To find the speed of the electron in the third orbit of the helium ion \( \text{He}^+ \) using a non-relativistic approach, we can follow these steps: ### Step 1: Calculate the energy of the electron in the third orbit The energy of the electron in the nth orbit of a hydrogen-like atom is given by the formula: \[ E_n = -\frac{13.6 \, Z^2}{n^2} \, \text{eV} \] Where: - \( Z \) is the atomic number (for \( \text{He}^+ \), \( Z = 2 \)) - \( n \) is the principal quantum number (for the third orbit, \( n = 3 \)) Substituting the values: \[ E_3 = -\frac{13.6 \times 2^2}{3^2} \, \text{eV} \] Calculating this: \[ E_3 = -\frac{13.6 \times 4}{9} \, \text{eV} = -\frac{54.4}{9} \, \text{eV} \approx -6.04 \, \text{eV} \] To convert this energy into joules, we use the conversion factor \( 1 \, \text{eV} = 1.6 \times 10^{-19} \, \text{J} \): \[ E_3 \approx -6.04 \times 1.6 \times 10^{-19} \, \text{J} \approx -9.664 \times 10^{-19} \, \text{J} \] ### Step 2: Relate kinetic energy to the energy of the electron According to Bohr's model, the kinetic energy \( KE \) of the electron is given by: \[ KE = -E_n \] Thus, we have: \[ KE = 9.664 \times 10^{-19} \, \text{J} \] ### Step 3: Use the kinetic energy formula to find speed The kinetic energy can also be expressed in terms of mass and speed: \[ KE = \frac{1}{2} m_e v^2 \] Where \( m_e \) is the mass of the electron, approximately \( 9.1 \times 10^{-31} \, \text{kg} \).

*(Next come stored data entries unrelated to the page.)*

| Compound | Symmetry | System | Method | Remark | Density of states N(E) averaged over approximately E$_{F}$ ± 0.4 eV [states/eV per atom] |
|---|---|---|---|---|---|
| L12 TaRh$_{3}$ | - | Al incorporated on the Rh sublattice, doped with 3.7% aluminum | MS-PBEl | - | 0.480 |
| YNb$_{2}$Al$_{4}$ | I4/mmm | neutral Y antisite on the Al site, 28 atoms per supercell | PBEsol | doubtful: the average over energy may be far from the value at the Fermi level itself, and can even change the other way | 0.594 |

First-principles data

formula & system & functional & remark & result \\
\hline
an isolated pair of neutral O and Ti atoms & lowest electronic state found, relative to the separate atoms & scalar-relativistic r²SCAN & not checked against measurements & interaction energy at a separation of 0.4 Å 787.4 eV; interaction energy at a separation of 0.45 Å 581.9 eV; interaction energy at a separation of 0.5 Å 427.9 eV; interaction energy at a separation of 0.6 Å 227.3 eV \\
isolated neutral Li–Re atom pair & lowest state found, E(AB) − E(A) − E(B) & scalar-relativistic LDA & not checked against measurements; lacks spin-orbit coupling, which matters here & interaction energy at a separation of 0.7 Å 120.2 eV; interaction energy at a separation of 0.8 Å 72.48 eV; interaction energy at a separation of 0.9 Å 43.99 eV; interaction energy at a separation of 1 Å 26.77 eV; interaction energy at a separation of 1.1 Å 16.42 eV; interaction energy at a separation of 1.2 Å 10.28 eV \\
We ran crystal optics for second-harmonic generation (r2SCAN's bands, shifted to HSE06's gap) on Tl3VO4 (P63) (wavelength: 1550) and found that its birefringence value (Δn) at λ = 1550 nm is 0.058 and its short-wavelength phase-matching limit of the SHG output is 925 nm. When chalcopyrite lithium indium ditelluride (wavelength: 1550) is calculated with crystal optics for second-harmonic generation (r2SCAN+rVV10's bands, shifted to HSE06's gap), the birefringence value (Δn) at λ = 1550 nm is 0.076 and the short-wavelength phase-matching limit of the SHG output is 910 nm.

First-principles data

[DFT-r2SCAN] Ti3Ru2Ir (space group P4/mmm): N(EF) including spin-orbit coupling = 0.51 per eV per atom, E_coh with spin-orbit coupling = 6.28 eV/atom
[DFT-r2SCAN] Rh4SnZr3 (space group Pm, #6): N(EF) including spin-orbit coupling = 0.52 per eV per atom
[DFT-r2SCAN] Al2CoCuIr2Ti2 (space group P-4m2, #115): N(EF) including spin-orbit coupling = 0.55 per eV per atom, E_coh with spin-orbit coupling = 5.53 eV/atom
[DFT-r2SCAN] ScZrRhAu (space group P4mm): N(EF) including spin-orbit coupling = 0.82 per eV per atom
[DFT-r2SCAN] Hf5Rh4Cu (space group P4/mmm): N(EF) including spin-orbit coupling = 0.79 per eV per atom, E_coh with spin-orbit coupling = 6.24 eV/atom
[DFT-r2SCAN] Au4Ga2In (space group R-3m, #166): N(EF) including spin-orbit coupling = 0.34 per eV per atom
[DFT-r2SCAN] Au6Zn5Al (space group C2/m): N(EF) including spin-orbit coupling = 0.22 per eV per atom
[r²SCAN+rVV10] CI5Y4 (space group C2/m, #12): N(EF) including spin-orbit coupling = 0.44 per eV per atom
In the lab, unstrained Cs2PdI6 (I4/mmm) shows a = 8.987, c = 9.24 Å (single crystal, single-crystal X-ray diffraction). Cs2PdI6 (I4/mmm) (+1% biaxial strain in the (001) plane) was studied in GGA-PBEsol, where its unit-cell edge length a equals 8.954 Å, its c lattice constant equals 8.952 Å, its density equals 5.246 g/cm^3, its avg. NN distance r_NN equals 2.975 Å, its shortest I–neighbor distance in the first coordination shell equals 2.633 Å and its maximum distance from I to its first-shell neighbors equals 3.029 Å.

Within GGA-PBEsol, monoclinic ordered ScGa0.5Al0.5O3 (Cm, #8) (-0.5% [100] uniaxial strain) is found to have a calculated min. direct gap of 3.856 eV.

orthorhombic Ag3Cu2GaNi2 (Pmmm, #47) (pressure: 9 GPa) was studied in GGA-PBEsol, where its V/N equals 13 Å³ per atom.

Within PBE+D3(BJ), tetragonal BaLi4N2 (I41/amd, #141) is found to have a m_h* (harmonic average over directions) of 1.986 m₀.

Within r²SCAN, an atomically thin sheet of ordered In0.5Ga0.5O (remark: doubtful) is found to have an electron affinity of 5.4 eV.

Experimentally, Fe3Se4 (C2/m) has a band gap of 0 eV (metallic, no gap). Within LDA, monoclinic triiron tetraselenide (Fe3Se4) (C2/m, #12) (non-spin-polarized) is found to have a calculated bandgap energy of 0.0 eV.

Within optB86b-vdW, hexagonal ordered Ta0.25Nb0.75N (P-6m2, #187) (+1.5% [0001] uniaxial strain) (remark: doubtful) is found to have a density of states within about 0.2 eV of the Fermi energy of 0.071 states/eV per atom.

In experiments on C (diamond II, Fd-3m), the band gap is 5.47 eV. C (R-3m) (started as R-3m (form 2)) was studied in rVV10, where its calculated bandgap energy equals 0.0 eV.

1. CuAgZnSiS4 (space group Pc): HSE12s (remark: doubtful: it includes the strain energy of another functional's geometry) formation energy referenced to the Pmn21 phases of Cu2ZnSiS4 and Ag2ZnSiS4 7.249 meV atom⁻¹
2. ZrCo4Ge6 (space group I-42m), (001) surface, 8.5 Å film: N12 work function 4.56 eV
3. WO3 (space group P63/mcm), V_W (q = 0), 24 atoms/cell: PBEsol (remark: doubtful: the moment doesn't fit the electron count, so bands are partly filled on this k-mesh) net spin magnetic moment per cell 3.761 μB, largest local spin magnetic moment μ_spin 0.619 μB
4. HgZn2SSe2 (space group P1): PBEsol (remark: doubtful: it relaxed to a cell whose proportions differ from the given one's by over 8%) theoretical band gap 0.41 eV
5. ordered In0.25Al0.75Sb (space group Cm), (010)-oriented surface, film 8.9 angstroms in thickness: PBEsol γ_surf 0.56 J/m2
6. ordered PbSe0.5Te0.5 (space group Pmm2), Bi_Se, 1 in every 8 substituted: HSE06 theoretical widest band gap in the vicinity of the Fermi level 0.548 eV, theoretical energy gap between occupied and unoccupied states 0.000 eV; vs experiment: undoped PbSe0.5Te0.5 (alloy, Fm-3m): band gap = 0.3 eV (300 K, optical gap)
7. AuO (space group P21/c), (110)-oriented surface, film 10.9 angstroms in thickness: HISS theoretical band gap 0.73 eV
8. TiPd2Zn (space group I4/mmm), Nb_Ti, 1 in every 8 substituted: r2SCAN (remark: doubtful: the average over energy may be far from the value at the Fermi level itself, and can even change the other way) average DOS within approximately ±0.4 eV of the Fermi level 0.703 states/eV per atom
9. LaY4Se5 (space group R-3m): r2SCAN unit-cell edge length a 4.101 Å, c 51.00 Å
10. ZrCuSiAs-type LaZnAsO (space group P4/nmm): HSE06 theoretical widest band gap in the vicinity of the Fermi level 1.353 eV, theoretical energy gap between occupied and unoccupied states 1.353 eV; vs experiment: band gap = 1.5 eV (tetragonal ZrCuSiAs-type, quoted from earlier work)
11. ordered Cs0.5K0.5ClF (space group I4mm), V_Cl (q = 0) (5-fold site), 30 atoms/cell: HSE06 theoretical energy gap between occupied and unoccupied states 3.047 eV, net spin magnetic moment per cell 1 μB, largest local spin magnetic moment μ_spin 0.528 μB
12. RbK2PtO4 (space group I-4m2), (100)-oriented surface, film 15.8 angstroms in thickness: HSE06 (remark: doubtful: it includes the strain energy of another functional's geometry) γ_surf 0.43 J/m2
13. La4BiAsSe2 (space group P2/m): HSE03 average DOS within approximately ±0.4 eV of the Fermi level 0.377 states/eV per atom
14. PtCu6 (space group R-3m), Ag_Pt, 1 in every 4 substituted: PBEsol substitution energy E_sub 0.83 eV
15. pyrochlore KNbO3, Cs_K, 1 in every 8 substituted: HSE06 theoretical widest band gap in the vicinity of the Fermi level 4.610 eV, theoretical energy gap between occupied and unoccupied states 4.610 eV
16. Zr3TaC2N2 (space group R-3m), (11-20)-oriented surface, film 8.0 angstroms in thickness: PBEsol γ_surf 3.25 J/m2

First-principles data

Compound; Symmetry; Case; Functional; Result; lab value
Sr3Ni2O5; Immm; -; r2SCAN meta-GGA; "density 5.65 g/cm³; cohesive energy 5.13 eV/atom"; -
monoclinic Ga2AlPSe3(010); Cm; -; r2SCAN+rVV10; surface energy 0.68 J/m²; -
tetragonal HoTi2Ga4; I4/mmm; -; r2SCAN meta-GGA; energy of formation -0.61 eV per atom; -
chalcopyrite BeSnP2; -; -; the RPA on the bulk modulus (on r2SCAN's orbitals); bulk modulus by the RPA 83.7 GPa; -
anti-Ruddlesden–Popper Ca4As2O; -; -; HSE06 hybrid DFT; calculated band gap 1.93 eV; -
PrMgRh; Pnma; -; r2SCAN+rVV10; volume 21.9 Å³ per atom; volume = 21.75 Å³/atom (diffraction)
CdAsP; Pna21; -; HSEsol; energy of formation -0.13 eV per atom; -
trigonal Ni2Rh7(10-11); P-31m; -; r2SCAN meta-GGA; work function 4.73 eV; -
CaCu2O4; I41/a; -; r2SCAN meta-GGA; volume 10.9 Å³ per atom; -
SrPd2Ge2; I4/mmm; (102) surface; r2SCAN meta-GGA; work function 3.33 eV; -
MnWO4; P2/c; -; r2SCAN meta-GGA; "density 7.35 g/cm³; energy above competing phases -89 meV/atom; cohesive energy 6.06 eV/atom"; density = 7.2 g/cm³ (monoclinic, 298 K)
hexagonal MgHf2; P6_3/mmc; -; r2SCAN meta-GGA; energy of formation 0.09 eV per atom; -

DFT results

According to GFN1-xTB (tight binding), B6N5As in Cm, #8 has a polycrystalline shear wave velocity of 7.665 km s⁻¹ and an elastic Debye temperature θ_D of 1305 K. At the GGA-PBEsol level, anatase TiO2 (+3% (100) biaxial strain) shows a total energy per atom referenced to zero strain of 16.40 meV/atom and an average in-plane stress (tensile positive) of 7.339 GPa. At the MACE-MPA-0 (machine-learned potential) level, AlNbN2 in P-3m1, #164 (remark: without LO-TO splitting) shows a top zone-centre optical mode of 652 cm^-1. At the GGA-PBEsol level, TiRhAl2 in I4/mmm shows a magnetic moment per atom of 0.32 μB/atom. At the HSE level, Bi2SnTe4 in F222, #22 shows a calculated energy band gap of 0.00 eV. At the PBE+U level, V2Ba3Si4O14 in C2, #5 shows a maximum spin magnetic moment on a single atom of 2.000 Bohr magnetons. According to GGA-PBEsol, Cd5S4Se in R3m, #160 (+0.8% (10-10) biaxial strain) has a c lattice constant of 51.40 Å, a ρ of 4.983 g cm⁻³, a mean nearest-neighbour (NN) spacing of 2.542 Å, a minimum first-shell coordination distance d_min of Se of 2.607 Å, a first-shell Se bond distance (max.) of 2.641 Å and a relative change in the (10-10) interplanar spacing of -0.893 %. At the MACE-MPA-0 (machine-learned potential) level, Ge3C in P3m1, #156 shows a mean atomic volume of 17.3 Å³ per atom. According to GGA-PBEsol, SnSiC2 in P3m1, #156 (uniaxially strained by -2% along [0001]) has a hole conductivity effective mass (directional harmonic mean) of 0.480 m0, a total energy per atom referenced to zero strain of 6.833 meV/atom and a uniaxial tensile stress (negative in compression) of -8.147 GPa. According to SevenNet-l3i5 (machine-learned potential), NbBiLi2S6 in R-3, #148 has a ΔE_f of -0.58 eV atom⁻¹. According to DFT-LDA, SbB5N6 in P3m1, #156 has a density of states within about 0.4 eV of the Fermi energy of 0.147 states/eV per atom. According to SevenNet-l3i5 (machine-learned potential), TiHfO4 in P21/m, #11 has a mean atomic volume of 11.0 Å³ per atom.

First-principles data

crystal; case; functional; remark; ¹⁷O quadrupole coupling C_Q (eQV_zz/h) [MHz]
a-InGaZnO4 (cooling rate 270 K/ps); "O atom (bonded to 2 In, 1 Ga and 1 Zn; 2.85 Å from the defect) at an O vacancy (charge +2; the missing O was bonded to 2 In and 1 Ga; nearest metals Ga at 1.9 Å, In at 2.4 Å, In at 2.6 Å, Ga at 3.5 Å and Ga at 3.5 Å)"; LAK on r²SCAN geometries; "such values missed their lab check; a learned potential made the glass"; 3.48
Computed values

r2SCAN run on Ni₅In in No. 191 finished: modulus of rigidity (G) = 71 GPa, E-modulus = 187 GPa
r2SCAN+DMFT at 600 K with a fixed double counting run on Er2CoAl3 in P63/mmc (remark: 4f levels left out) finished: smaller of the magnetic-ion shares of the valence and conduction band edge states in DMFT, taken as 0 when no gap exists or a wide band sets it = 0.00 %
r2SCAN run on CdZn4S5 in P3m1 finished: incompressibility = 73 GPa
r2SCAN run on Fe6CoGe in P4/mmm finished: enthalpy of formation = -0.07 eV atom⁻¹
r2SCAN+rVV10 run on chalcopyrite CuGaSe₂ in No. 122 finished: crystal density = 5.62 g/cm^3, formation energy with respect to competing phases = -39 meV/atom, cohesive energy = 3.70 eV atom⁻¹; vs experiment: density 5.57 g/cm³ (chalcopyrite, 298 K), cohesive energy 3.456 eV per atom (heat of atomization)
r2SCAN run on YSb3Te6 in R3m, (10-17) surface (remark: may be polar) finished: surface energy σ = 0.38 J/m2
r2SCAN run on CoSn in No. 198 finished: incompressibility = 129 GPa
r2SCAN+rVV10 run on Sb₆O₁₃ in No. 8 finished: net spin moment = 0.00 μ_B/atom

Simulation summary

| Formula | Symmetry | Case | Method | Remark | Result |
|---|---|---|---|---|---|
| CaMgW2O8 | I-4 | - | DFT-PBEsol | doubtful | hole mass (harmonic mean over directions) 1.922 m_e |
| Li2In2STe3 | C2 | - | DFT-PBEsol | - | hole mass (harmonic mean over directions) 0.336 m_e; shear modulus (Hill average) 12.08 GPa; Young's modulus (Hill average) 31.80 GPa; Poisson's ratio (Hill average) 0.316; longitudinal speed of sound in a polycrystal 3.117 km/s |
| BeAgAuGeS4 | I-4 | - | DFT-r2SCAN | - | hole mass (harmonic mean over directions) 0.369 m_e |
| LuInSe2 | R-3m | - | DFT-r2SCAN | - | hole mass (harmonic mean over directions) 0.222 m_e |
| SnAs4Se7 | P-3m1 | - | DFT (LDA) | doubtful: the gap is so narrow that the bands may be inverted | hole mass (harmonic mean over directions) 0.233 m_e |
| TiSi4C5 | I-4 | - | HLE17 | doubtful | hole mass (harmonic mean over directions) 1.339 m_e |
| CuMn2InTe4 | I-42m | - | DFT-r2SCAN | - | hole mass (harmonic mean over directions) 0.536 m_e; largest spin moment on one atom 4.435 μB |
| NaNCO | R3m | at 7.5 GPa | DFT (LDA) | - | hole mass (harmonic mean over directions) 1.867 m_e |
| LiAuO2 | Cmcm | - | DFT-PBEsol | doubtful | hole mass (harmonic mean over directions) 1.898 m_e |
| PbGeO4 | P21/c | - | DFT-HSE06 | doubtful | hole mass (harmonic mean over directions) 2.010 m_e |
| KNaZn2Sb2 | P-3m1 | - | DFT-PBEsol | - | hole mass (harmonic mean over directions) 0.108 m_e; shear modulus (Hill average) 20.75 GPa; Young's modulus (Hill average) 50.23 GPa; elastic constant C11 101.9 GPa; elastic constant C12 31.45 GPa |
| MgHgS2 | I-42d | - | DFT-r2SCAN | - | hole mass (harmonic mean over directions) 0.571 m_e |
DFT results

- Mg3ZnO4, thin film exposing the (100) face, approximately 8 Å thick, with Cd on the outermost Mg sites: GGA-PBE ionization energy 4.56 eV
- YbSi (001) surface (Cmcm), film 11.5 angstroms in thickness: r²SCAN specific surface energy 0.95 J/m²
- Cd2HgS3 (I-4m2), neutral Hg self-interstitial, +1% biaxial (001) strain, 30-atom supercell, elemental reference states: r²SCAN (remark: doubtful: it includes the strain energy of another functional's geometry) defect formation enthalpy ΔHf 2.45 eV
- Hf2TiC3 (Cmmm): GGA-PBEsol volume per atom 11.5 Å³ per atom
- MoCrC2 (10-10) surface (P-3m1), film 9.7 angstroms in thickness: GGA-PBEsol (remark: doubtful) density of states within about 0.2 eV of the Fermi energy 0.535 states/eV per atom
- SiO2 (Pna21), (010) surface, 14.1 Å film: HSE06@PBE ionization energy 9.41 eV [lab value: SiO2 (amorphous): ionisation energy = 9.4 eV]
- Ag6AlSn (Pmm2), neutral Sn vacancy defect, supercell size: 32 atoms, reference: pure elements: MACE-MPA-0 (machine-learned potential) defect formation enthalpy ΔHf 0.87 eV
- Pt3Te2Se4, two-dimensional crystal: WC (remark: doubtful: it includes the strain energy of another functional's geometry) ΔEf -0.32 eV atom⁻¹
- PdNiGe2 (010) surface (P21/m), film 3.5 angstroms in thickness: GGA-PBEsol density of states within about 0.2 eV of the Fermi energy 0.595 states/eV per atom
- BiSb3SeTe5 (Cm), neutral Se-on-Te antisite (site 2 of 5), supercell size: 30 atoms, reference: pure elements: PBE+D3(BJ) defect formation enthalpy ΔHf -0.16 eV
- periclase (MgO), neutral Mg vacancy defect, 54-atom simulation cell: WC total spin magnetic moment of the cell 1.995 μ_B, maximum local spin moment 0.195 μ_B
- Pt4Bi7Sb (R3): vdW-DF-cx density of states within about 0.4 eV of the Fermi energy 0.355 states/eV per atom
- Sn2SbS2I3 (Cmc21), sheet, 2 layers: rev-vdW-DF2 electron affinity (EA) 4.56 eV
- TaNbAsP (Pc): r²SCAN ΔEf -0.87 eV atom⁻¹
- MgAl (11-20) surface (R-3m), film 9.2 angstroms in thickness: GGA-PBEsol (remark: doubtful: it includes the strain energy of another functional's geometry) specific surface energy 0.80 J/m²
- Sr3TiMoO8 (R3m): GGA-PBEsol ΔEf -2.81 eV atom⁻¹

According to DFT (LDA), B2 NiTi in Pm-3m has a DOS near EF (about ±0.2 eV) of 1.437 states/eV per atom and an average vF of 3.320 10⁵ m/s.
According to DFT-PBEsol, TiTa₂CN₂ in Pm, monoclinic has a DOS near EF (about ±0.2 eV) of 0.357 states/eV per atom.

Calculated properties

| compound | symmetry | case | theory | remark | electron-wind coefficient K, the wind's effective charge times the resistivity (negative if pushed along the electron flow) (current along the jump) [μΩ cm] |
|---|---|---|---|---|---|
| Pd2Al3 | P-3m1 | jump of one host Al atom into a neighboring Al vacancy, 2.86 Å jump with fractional vector 0.33, 0.67, -0.29, from the 2d Al site to an equivalent one | LAK + a wind-force scattering model | the same calculation in r2SCAN missed its lab check; its sign is often wrong in transition metals | -152 |
| PdAl | P2₁3 | hop of a host Al atom into an adjacent Al vacancy, 3.01 Å hop along (-0.19, 0.31, 0.5) in fractional coordinates | PBEsol + a wind-force scattering model | the same calculation in r2SCAN missed its lab check; its sign is often wrong in transition metals | -76 |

Computed values

ordered BaIn<sub>3.5</sub>Al<sub>0.5</sub> in P-4m2, neutral hydrogen interstitial defect, 40-atom host supercell / optB88-vdW / density of states within about 0.4 eV of the Fermi energy: 0.304 states/eV per atom
Ge3 Hf1 P1 Rh6 in P-6m2, neutral hydrogen interstitial defect, 33-atom simulation cell, with respect to the elemental phases / r²SCAN-L (remark: doubtful: it includes the strain energy of another functional's geometry) / energy of formation: 0.53 eV
FrLuS2 in R-3m / r²SCAN+SOC / formation enthalpy: -2.05 eV per atom
Ta2W5 in R-3m / MACE-MPA-0 (machine-learned potential) / atomic volume: 16.6 Å³ per atom
Pd6 Si1 Sn2 in P-62m / PET-MAD-S 1.6 (machine-learned potential) / VRH shear modulus G: 37.90 GPa / E<sub>Hill</sub>: 104.0 GPa / C11: 202.9 GPa / C12: 118.8 GPa / C13: 121.4 GPa / C33: 135.3 GPa
La2 Se3(0001) slab in R-3c, thickness t = 9.8 Å / HSE06 hybrid DFT / valence band maximum below the vacuum level: 7.39 eV
Al5 Ga1 in P-3m1, germanium-on-gallium substitution, 1 of 4 replaced / r2SCAN meta-GGA / lattice parameter a: 2.855 Å / lattice constant c: 13.69 Å / mean distance between the dopant and its 12 nearest neighbours: 2.842 Å / volumetric strain based on volume per atom: 0.293 %
ordered ZnS<sub>0.125</sub>Se<sub>0.875</sub> in P1 / M06 / calculated largest eigenvalue gap in the neighborhood of the Fermi level: 3.126 eV / calculated gap between the highest occupied and lowest unoccupied levels: 3.126 eV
Task: estimate the r2SCAN meta-GGA result for TiPdPb (F-43m).
Answer: unit-cell edge length a 6.268 Å

Q: What does r2SCAN meta-GGA give for Pd substituting for Ni in Ir3Ni (P4/mmm) (1 in 8)?
A: The unit-cell edge length a is 2.705 Å, the c lattice constant is 7.361 Å, the ⟨d$_{NN}$⟩ (dopant site, 12-fold coordination) is 2.670 Å and the relative change in volume per atom is 1.157 %.

Q: What does r2SCAN meta-GGA give for Au2Ag3 (C2/m)?
A: The unit-cell edge length a is 9.148 Å, the cell length b is 4.111 Å, the c lattice constant is 6.468 Å, the mass density is 13.72 g/cm^3, the mean nearest-neighbour distance is 2.894 Å and the cell angle beta (conventional cell) is 134.4 °.

Q: What does r2SCAN meta-GGA give for Bi substituting for Si in hexagonal WSi2 (P6222) (1 in 18)?
A: The unit-cell edge length a is 4.651 Å, the c lattice constant is 6.689 Å, the ⟨d$_{NN}$⟩ (dopant site, 10-fold coordination) is 2.766 Å and the relative change in volume per atom is 4.311 %.

Q: What does DFT (PBEsol) give for a Mo substitutional on Mn in L21 AlCo$_{2}$Mn (1 in every 8 substituted)?
A: The unit-cell edge length a is 5.656 Å, the ⟨d$_{NN}$⟩ (dopant site, 8-fold coordination) is 2.444 Å and the relative change in volume per atom is 1.673 %.

Task: estimate the r2SCAN meta-GGA result for N substituting for O in LaNbPO (P4/nmm) (1 in 8).
Answer: unit-cell edge length a 4.076 Å, c lattice constant 9.278 Å, ⟨d$_{NN}$⟩ (dopant site, 4-fold coordination) 2.335 Å and relative change in volume per atom 1.595 %

Q: What does r2SCAN meta-GGA give for a P substitutional on S in ZnSc$_{4}$S$_{2}$ (P2$_{1}$/m, #11) (1 in every 8 substituted)?
A: The unit-cell edge length a is 3.670 Å, the cell length b is 12.57 Å, the c lattice constant is 6.248 Å, the ⟨d$_{NN}$⟩ (dopant site, 6-fold coordination) is 2.552 Å and the relative change in volume per atom is 0.596 %.

Q: What does r2SCAN meta-GGA give for a Ca substitutional on La in AlGa$_{3}$Pt$_{4}$La$_{2}$ (P$\bar{4}$m2, #115) (1 in every 8 substituted)?
A: The unit-cell edge length a is 4.272 Å, the c lattice constant is 10.61 Å, the ⟨d$_{NN}$⟩ (dopant site, 16-fold coordination) is 3.324 Å and the relative change in volume per atom is -0.687 %.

When AuBiO2 in P6_3/mmc, No. 194 is calculated with DFT-HSE06, the average volume per atom is 18 Å3/atom.
When ordered InGaSn0.5Ge0.5Se3 in Amm2, No. 38 (+2.25% biaxial strain in the (001) plane, other dimensions held) is calculated with DFT-r2SCAN, the average nearest-neighbor distance is 2.780 Å, the shortest bond length from In to its first coordination sphere is 2.852 Å and the maximum first-shell In–neighbour separation r_max is 3.202 Å.
We ran TM on TaNi2Si2 in I4/mmm and found that its electronic density of states near the Fermi level (within about 0.2 eV) is 0.481 states/eV per atom.
We ran DFT (LDA) on CaPbSn2O6 in P4/mmm, No. 123 and found that its calculated min. direct gap is 2.089 eV.
We ran HSEsol on AuAlSe2 in I-42d, No. 122 and found that its calculated min. direct gap is 0.998 eV and its reciprocal of the direction-averaged inverse hole effective mass is 0.287 mₑ.
When AsOFCl2 in P2_1/c, No. 14 is calculated with r2SCAN+D3(BJ), the D_calc is 2.698 g/cm^3, the average nearest-neighbor distance is 1.831 Å, the a-axis lattice constant is 9.531 Å, the unit cell dimension b is 5.653 Å, the cell length c is 9.274 Å and the β angle of the conventional unit cell is 117.0 °.
We ran DFT-HSE06 on ordered In0.25Ga0.375Al0.375N in P3m1, No. 156 and found that its calculated min. direct gap is 2.234 eV and its reciprocal of the direction-averaged inverse hole effective mass is 0.732 mₑ.
When V8Ag in I4/mmm, No. 139 is calculated with PBEsol+DMFT, the largest screened d-shell local moment in the paramagnetic phase is 0.268 μB, the maximum equal-time d-shell moment is 1.939 μB and the m*/m_band is 1.328.
When SbP3Se6 in P2_1/m, No. 11 is calculated with r2SCAN+D3(BJ), the D_calc is 4.691 g/cm^3, the average nearest-neighbor distance is 2.398 Å, the a-axis lattice constant is 11.48 Å, the unit cell dimension b is 3.689 Å, the cell length c is 12.05 Å and the β angle of the conventional unit cell is 107.3 °.
When Ni3Au2AgGe2 in Amm2, No. 38 is calculated with DFT-PBEsol, the average volume per atom is 14 Å3/atom.
When α-iron disilicide is calculated with MACE-MPA-0 (machine-learned potential), the formation enthalpy is -0.4 eV/atom. Measurements on FeSi2 (P4/mmm) find a formation enthalpy of -77.8 kJ/mol, or -0.269 eV/atom (tetragonal).
When WMo2S2Te4 in P3m1, No. 156 is calculated with DFT-r2SCAN (remark: doubtful: it includes the strain energy of another functional's geometry), the formation enthalpy is -0.4 eV/atom.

Setting the two expressions for kinetic energy equal gives: \[ 9.664 \times 10^{-19} = \frac{1}{2} (9.1 \times 10^{-31}) v^2 \] ### Step 4: Solve for \( v \) Rearranging the equation to solve for \( v^2 \): \[ v^2 = \frac{2 \times 9.664 \times 10^{-19}}{9.1 \times 10^{-31}} \] Calculating this: \[ v^2 = \frac{1.9328 \times 10^{-18}}{9.1 \times 10^{-31}} \approx 2.12 \times 10^{12} \] Taking the square root to find \( v \): \[ v \approx \sqrt{2.12 \times 10^{12}} \approx 1.46 \times 10^6 \, \text{m/s} \] ### Final Answer The speed of the electron in the third orbit of \( \text{He}^+ \) is approximately: \[ v \approx 1.46 \times 10^6 \, \text{m/s} \] ---